A Meal On The Road
on April 30, 2012
Are you still hungry for landscape photography? Well remember that Greg Hocking will be conducting a course on Low Light Landscapes with the Shoot Workshops on the 6th of May - so you still have time to ring Shoot or go to their website and book yourself in. Greg is the business - he has won numerous awards and contracts for his landscape work and you could not do better than be instructed by him.
That said - here's my second installment of landscape photography advice, chiefly orientated to equipment choice rather than technique.
If I want bigger pictures or more detailed pictures than those available from my Fuji X-10 I need to grab a different outfit from the ready-use locker. I know that I will be wanting to see wide views, but there may be some small portions of the scene that reward me with mini-scapes or telling details - so I know I'll need a variety of focal lengths to cater for whatever presents itself.
I grab my Nikon D300, an 18-200 Nikon lens, and an 8-16 Sigma lens. In the pack there is also a Nikon SB700, a memory card wallet, a spare battery, and a cable release. Should I be fool enough to take the large equipment case there is room for some Honl flash filters, a mini torch, and a flask of gin.
Into the boot of the car goes the case, followed by my faithful old Tiltall tripod. The Tiltall has a three-way head as a permanent feature, as well as a great deal of weight and many sharp corners. The photos are steady but it is a dangerous machine.
My landscapes are reached by two means - Suzuki car and Shanks pony. As I get older I tend to favour the former over the latter, but it can be at the cost of missing out on the wilder or more scenic views. It does have the advantage of letting me carry the heavier gear in comfort. Should your journeys also involve Boeings or Beechcrafts you might have to consider paring equipment weight or bulk - or paying heavy freight costs.
What do I get for my effort? I get 13.5 megapixels spread over an APSC sensor. I get viewing angles ( in the old 35mm speak ) from 12mm to 300mm. I get a controllable fill flash in case the foreground will not cooperate. I get live view for dark scenes and an illuminated control panel for dead of night. I get matrix or spot metering built-in. My tripod allows me to correct the horizon before I tilt the camera up or down and if I want to do a panorama I can spin it on its vertical axis accurately.
My files come back all RAW, as do generally my knees and knuckles - remember that Tiltall - and I can cheerfully recover or imagine any sort of tone or exposure I want.

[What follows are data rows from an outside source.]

Task: estimate the PET-OMAD-S (machine-learned potential) result for TaNb5C3 [#8].
Answer: formation energy -0.6 eV per atom

Task: estimate the LDA result for Zr2VTiSi4 [#6] (remark: doubtful: it includes the strain energy of another functional's geometry).
Answer: formation energy -0.8 eV per atom

Task: estimate the r²SCAN-L result for Nb5VC6 [#164] (remark: doubtful: it includes the strain energy of another functional's geometry).
Answer: formation energy -0.6 eV per atom

Q: What does MS-PBEl give for CaNiZn [#74] (remark: doubtful: it includes the strain energy of another functional's geometry)?
A: The formation energy is -0.1 eV per atom.

Q: What does PBEsol give for Cs3K2AuSb2 [#166]?
A: The formation energy is -0.5 eV per atom.

Q: What does r2SCAN give for TaWTi2Si4 [Pmm2]?
A: The formation energy is -0.3 eV per atom.

Q: What does r2SCAN give for Sr4BiAs [#63]?
A: The formation energy is -1.0 eV per atom.

Q: What does r²SCAN+rVV10 give for TaTiCrRu [#99] (remark: doubtful: it includes the strain energy of another functional's geometry)?
A: The formation energy is -0.3 eV per atom.

Task: estimate the PET-OMAD-S (machine-learned potential) result for YAgS2 [#10].
Answer: formation energy -1.4 eV per atom

Task: estimate the PBEsol result for HfIrCuAl [F-43m].
Answer: formation energy -0.6 eV per atom

Q: What does MS-PBEl give for Na2AcYS4 [P2/m]?
A: The formation energy is -1.9 eV per atom.

Q: What does r2SCAN give for W3TiRh2 [#42]?
A: The formation energy is 0.0 eV per atom.

Task: estimate the HSE06 result for Mg2NiCu3 [#166].
Answer: formation energy -0.1 eV per atom

Q: What does HSE06 give for NaLiZnSiSe4 [#7]?
A: The formation energy is -0.9 eV per atom.

Task: estimate the PBEsol result for ordered In0.5Ga0.5As [#8].
Answer: formation energy -0.2 eV per atom

Q: What does PET-OMat-S (machine-learned potential) give for TiSiC2 [#160]?
A: The formation energy is -0.1 eV per atom.

Q: What does HSE06 give for PtAl7 [P-1] (remark: doubtful: it includes the strain energy of another functional's geometry)?
A: The formation energy is -0.3 eV per atom.

Task: estimate the PBEsol result for MgTiN2 [#141].
Answer: formation energy -1.4 eV per atom

Q: What does rev-vdW-DF2 give for PbF3 [#225] (remark: doubtful: it includes the strain energy of another functional's geometry)?
A: The formation energy is -2.2 eV per atom.

Task: estimate the r2SCAN result for Ti4S2Se5Te [#156] (remark: doubtful: it includes the strain energy of another functional's geometry).
Answer: formation energy -1.3 eV per atom

Task: estimate the PBEsol result for TiReS3Se [#156] (remark: doubtful: it includes the strain energy of another functional's geometry).
Answer: formation energy -0.8 eV per atom

Task: estimate the HSE06 result for Be2Mg2STe3 [#25].
Answer: formation energy -0.8 eV per atom

Q: What does MACE-MPA-0 (machine-learned potential) give for Fe4Pt5 [#139]?
A: The formation energy is -0.2 eV per atom.

Q: What does r2SCAN give for BaSrBeAs2 [#36]?
A: The formation energy is -1.1 eV per atom.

I am happy to commit the finished files to either A2-sized prints or the waste bin, depending on whether I was really inspired out there at the seaside.
Can you do the same with your Nikon D3200, D5100, or D7000? Can you do it with your Canon 550D, 600D, or 7D? You certainly can. The same level of performance is available on a number of camera platforms, and if you know your landscapes you can even opt for single-focal length lenses for better low light performance. You might even be able to lighten the carrying load. At the end of the day it is better to be able to feel your legs.